Before Watchmen: Nite Owl continues to be a weird cousin to the other Before Watchmen comics. Plus, for a comic that is supposed to be about Nite Owl, Straczynski seems intent on putting as much of Rorschach’s background in there as possible. It makes the comic uneven and shortchanges both ends of the story. The most interesting part – the mysterious revelation by the first Nite Owl – is attached like a footnote and feels out of place. But then again, everything about this story feels out of place, and we’re no closer to understanding the deeper meaning or the impetus for this series.
(Marvel – writer: Mark Waid; art: Chris Samnee)
Bannen’s Book of the Week: A lot of weird things have been happening in Matt Murdock’s life. First, his father’s bones appear in his desk, and then he is fired from his job. Now? People who aren’t supposed to be showing up in his life are, and the world seems like it’s teetering on the edge of some great insanity. The problem is that we don’t know if Daredevil is truly being set up (and if so, who’s behind it), or if he has snapped.
Writer Mark Waid is still a master at pacing his story to build the best tension. When an old friend of Matt’s turns up in his house, Matt goes back to Foggy for advice. The results don’t help us figure out what exactly is going on with Matt, and in the end we only have more questions than answers.
Additionally, Waid is good at making Matt and Foggy’s relationship the crux of the issue, even as Matt’s dealing with a romantic relationship and a violent mafia. Matt and Foggy’s conversations are reminiscent of a couple who have just broken up. Waid plays with this type of connection, making the safest person in Matt’s world the one person to whom he can’t turn for help. There’s a sense of desolation at the end of the issue, and it seems that someone is trying to push Matt and Foggy apart. While we’re no closer to getting that answer, it’s becoming clearer with each issue.
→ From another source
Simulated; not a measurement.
{"formula": "Sc8In2Ga", "space_group": "Immm", "property": "magnetic ground state among collinear orders", "method": {"name": "r²SCAN", "program": "dft", "known_error": "On metals with no moment on V to Ni or in an f shell in our tests, it told rightly whether a magnet has a net moment or is an antiferromagnet in 4 of 7, gave moments to 7 of 18 that have no magnetic order, and made weak magnets' moments several times too large. Its competing phases and elements may have used any of our builds. Put on one zero, their energies agreed within 0.13 meV per atom in nine of ten, but about one magnetic run in fifty ended in another state."}, "notes": ["The moments are spins alone, and a site's is that within a sphere whose radius is about 0.4 of its atom's shortest bond.", "A label such as Sc1 counts that element's sites, in the structure's order.", "The polarisation is averaged over about 0.1 eV.", "r²SCAN can give a metal moments that are too large, or that the real one lacks, and can choose the wrong order."], "caution": "Some of these results are doubtful; see the notes after them.", "values": {"magnetic_order": "ferromagnetic", "kind_of_order_is_decided_in_this_method": true, "net_moment_μB_per_formula_unit": 4.91, "magnetisation_T": 0.23, "site_moments_μB": {"Sc1": 0.28, "Sc2": 0.56, "Sc3": 0.36, "In": -0.08, "Ga": -0.04}, "spin_polarisation_at_fermi_level_percent": 35, "list_of_orders": [{"order": "parallel spins", "energy_meV_per_magnetic_atom": 0}, {"order": "spins opposed in half of the Sc2–Sc3 pairs at 3.17 Å and none of the Sc3–Sc3 pairs at 3.54 Å (0.3 μB on only 3/4 of the Sc)", "energy_meV_per_magnetic_atom": 15.2}, {"order": "spins opposed in half of the Sc2–Sc3 pairs at 3.17 Å and all of the Sc3–Sc3 pairs at 3.54 Å (0.2 μB on only 3/4 of the Sc)", "energy_meV_per_magnetic_atom": 15.7}]}, "structure": {"cell": {"a": 5.017, "b": 6.666, "c": 15.174}, "sites": [["Sc", "4g", 0, 0.2503, 0], ["Sc", "4i", 0, 0, 0.1885], ["Sc", "8l", 0, 0.2342, 0.3641], ["In", "4j", 0.5, 0, 0.3151], ["Ga", "2b", 0, 0.5, 0.5]], "relaxed_in": "r²SCAN", "starting_structure": "a calculated one from the Alexandria database"}, "ground_state": {"method": "r²SCAN", "program": "dft", "energy_above_hull_meV_per_atom": 104}, "notes_on_the_results": {"notes": ["By their coarse meshes of k-points, the list's energies can be several meV off.", "This is the lowest state found from 22 collinear starts. The list's distances and energies, per Sc, are from rougher runs with fewer k-points, on the structure relaxed from parallel spins. With the two compared states relaxed and with the full k-points, the best other state lies 12.9 meV per Sc higher. The list leaves out further states, from +20 up."]}}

Paola Rivera delivers on another beautiful cover, and Chris Samnee illustrates some stellar emotional moments. He captures facial features perfectly, delivering the right amounts of frustration, fear and anger on every page. Javier Rodriguez adds the perfect darkness to DD’s costume, giving him a stealth-like sheen, even in his most action-heavy moments.
With nothing being given away in the story, the tension is only getting stronger with each issue. I’m now desperate to learn exactly what’s going on. Given the tone of the arc, I doubt the ending will be neat, nor will it solve the extensive problems that Matt is currently encountering. But it makes for a fantastic read and a reason to keep coming back every month.